Selected passage ->

SOURCE: Algeria, 1830-2000: A Short History, by Benjamin Stora (Cornell U. Press, 2001), pp. 21-22

The French Communist newspaper L’Humanité, obsessed with purging Vichyites in North Africa, and yet to develop its anti-colonialist stance, readily accepted the possibility that the [Sétif] affair was the work of Hitlerian elements: “Energetic action was taken in North Africa against Fifth Column criminals.” American and British correspondents also accepted the official account. “Rumours of food riots are confirmed in Paris by the Cabinet,” said the New York Times. “At Sétif what was described by the Governor General as ‘Hitlerian elements’ attacked the population while it was celebrating VE day. Troops were used.” Reynolds News even provided details: “Several people were killed when armed bands of Arabs, led by a violently anti-French party known as Manifesto marched down from the mountains on the Town of Setif and fired on the crowd.” Only the Christian Science Monitor’s correspondent Egon Karkeline questioned the official version. “Despite the veil of censorship with which the French government has surrounded the recent riots in Algiers,” he wrote, “it is manifest that these disturbances had a serious character.”

Task brief ->
List every newspaper that the passage on press coverage of the Sétif affair mentions by name.

Material shown ->
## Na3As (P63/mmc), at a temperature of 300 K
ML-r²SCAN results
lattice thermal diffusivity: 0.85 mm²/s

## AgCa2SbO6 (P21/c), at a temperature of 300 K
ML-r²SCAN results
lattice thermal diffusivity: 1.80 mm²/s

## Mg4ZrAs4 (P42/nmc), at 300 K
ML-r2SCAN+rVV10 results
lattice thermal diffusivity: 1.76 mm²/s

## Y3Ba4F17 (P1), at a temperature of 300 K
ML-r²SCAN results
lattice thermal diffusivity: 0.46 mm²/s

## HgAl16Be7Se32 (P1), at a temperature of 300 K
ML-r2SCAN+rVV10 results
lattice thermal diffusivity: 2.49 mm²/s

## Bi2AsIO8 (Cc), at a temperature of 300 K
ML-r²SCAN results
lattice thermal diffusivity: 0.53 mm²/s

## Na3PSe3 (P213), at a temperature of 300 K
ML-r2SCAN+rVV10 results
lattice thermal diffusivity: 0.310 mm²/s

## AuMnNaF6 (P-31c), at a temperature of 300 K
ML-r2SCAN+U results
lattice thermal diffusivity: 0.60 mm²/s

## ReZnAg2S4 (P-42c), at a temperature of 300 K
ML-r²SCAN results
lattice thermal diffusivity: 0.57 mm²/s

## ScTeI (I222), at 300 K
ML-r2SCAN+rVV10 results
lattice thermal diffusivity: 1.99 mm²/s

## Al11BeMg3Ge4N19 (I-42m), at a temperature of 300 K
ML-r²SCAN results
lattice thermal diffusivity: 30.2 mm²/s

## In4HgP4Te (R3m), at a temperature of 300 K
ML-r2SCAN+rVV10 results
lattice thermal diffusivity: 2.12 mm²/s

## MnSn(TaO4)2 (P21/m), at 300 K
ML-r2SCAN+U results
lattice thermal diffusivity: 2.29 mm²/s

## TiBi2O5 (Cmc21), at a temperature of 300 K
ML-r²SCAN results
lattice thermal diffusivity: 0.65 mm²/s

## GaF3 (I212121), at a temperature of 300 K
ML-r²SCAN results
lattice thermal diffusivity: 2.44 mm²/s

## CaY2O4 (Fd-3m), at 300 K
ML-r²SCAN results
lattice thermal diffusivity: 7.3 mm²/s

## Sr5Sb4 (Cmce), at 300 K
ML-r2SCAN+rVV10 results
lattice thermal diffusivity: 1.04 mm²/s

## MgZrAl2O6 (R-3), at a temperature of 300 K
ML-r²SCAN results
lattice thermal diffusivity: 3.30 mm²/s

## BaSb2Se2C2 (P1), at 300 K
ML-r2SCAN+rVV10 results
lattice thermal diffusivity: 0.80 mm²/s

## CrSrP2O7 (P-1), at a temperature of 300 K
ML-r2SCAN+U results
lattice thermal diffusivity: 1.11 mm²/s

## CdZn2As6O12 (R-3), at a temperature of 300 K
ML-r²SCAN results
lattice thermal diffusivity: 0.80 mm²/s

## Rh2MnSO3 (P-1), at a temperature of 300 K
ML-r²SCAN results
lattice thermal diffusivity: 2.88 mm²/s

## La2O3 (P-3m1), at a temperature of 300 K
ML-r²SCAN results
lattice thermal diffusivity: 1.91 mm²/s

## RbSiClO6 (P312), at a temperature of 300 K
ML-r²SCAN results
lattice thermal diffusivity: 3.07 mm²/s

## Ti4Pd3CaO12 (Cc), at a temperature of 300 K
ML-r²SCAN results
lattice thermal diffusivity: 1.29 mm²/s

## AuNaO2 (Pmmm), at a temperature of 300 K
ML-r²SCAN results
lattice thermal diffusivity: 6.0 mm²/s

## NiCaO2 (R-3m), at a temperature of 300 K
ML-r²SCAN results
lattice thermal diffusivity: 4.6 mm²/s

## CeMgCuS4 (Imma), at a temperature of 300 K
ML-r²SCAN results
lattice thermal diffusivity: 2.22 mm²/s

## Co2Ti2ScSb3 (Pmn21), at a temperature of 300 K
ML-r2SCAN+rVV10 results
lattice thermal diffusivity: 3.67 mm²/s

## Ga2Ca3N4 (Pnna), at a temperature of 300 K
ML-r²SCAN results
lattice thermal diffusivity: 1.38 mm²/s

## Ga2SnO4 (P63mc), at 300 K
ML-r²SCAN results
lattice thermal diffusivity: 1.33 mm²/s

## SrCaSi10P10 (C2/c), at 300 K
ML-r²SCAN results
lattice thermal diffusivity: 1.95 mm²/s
---
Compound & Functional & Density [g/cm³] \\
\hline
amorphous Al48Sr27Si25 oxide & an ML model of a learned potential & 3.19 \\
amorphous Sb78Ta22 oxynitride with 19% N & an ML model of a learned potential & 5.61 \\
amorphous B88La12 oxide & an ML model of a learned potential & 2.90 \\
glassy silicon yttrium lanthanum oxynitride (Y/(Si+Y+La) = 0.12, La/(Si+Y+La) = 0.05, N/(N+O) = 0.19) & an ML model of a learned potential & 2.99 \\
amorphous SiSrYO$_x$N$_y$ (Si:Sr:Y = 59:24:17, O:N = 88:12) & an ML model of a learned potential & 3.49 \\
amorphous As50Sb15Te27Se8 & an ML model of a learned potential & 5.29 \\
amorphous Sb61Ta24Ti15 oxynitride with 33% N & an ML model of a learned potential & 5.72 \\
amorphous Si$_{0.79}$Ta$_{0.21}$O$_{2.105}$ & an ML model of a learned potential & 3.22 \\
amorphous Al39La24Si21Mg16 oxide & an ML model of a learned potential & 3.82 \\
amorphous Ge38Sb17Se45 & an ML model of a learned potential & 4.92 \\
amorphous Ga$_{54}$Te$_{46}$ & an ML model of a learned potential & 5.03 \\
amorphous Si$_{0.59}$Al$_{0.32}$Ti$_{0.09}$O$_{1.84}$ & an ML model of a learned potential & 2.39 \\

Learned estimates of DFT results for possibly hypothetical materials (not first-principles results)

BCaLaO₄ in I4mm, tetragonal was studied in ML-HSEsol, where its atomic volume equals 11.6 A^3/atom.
==
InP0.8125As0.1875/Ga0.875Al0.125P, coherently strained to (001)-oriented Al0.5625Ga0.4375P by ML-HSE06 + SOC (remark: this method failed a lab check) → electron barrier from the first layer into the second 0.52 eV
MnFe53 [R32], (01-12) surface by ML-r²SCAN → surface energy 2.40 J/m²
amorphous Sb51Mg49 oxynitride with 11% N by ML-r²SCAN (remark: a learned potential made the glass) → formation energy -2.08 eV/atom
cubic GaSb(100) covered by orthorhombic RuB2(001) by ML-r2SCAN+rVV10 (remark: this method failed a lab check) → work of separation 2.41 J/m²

Solution to this exercise ->
- L’Humanité
- New York Times
- Reynolds News
- Christian Science Monitor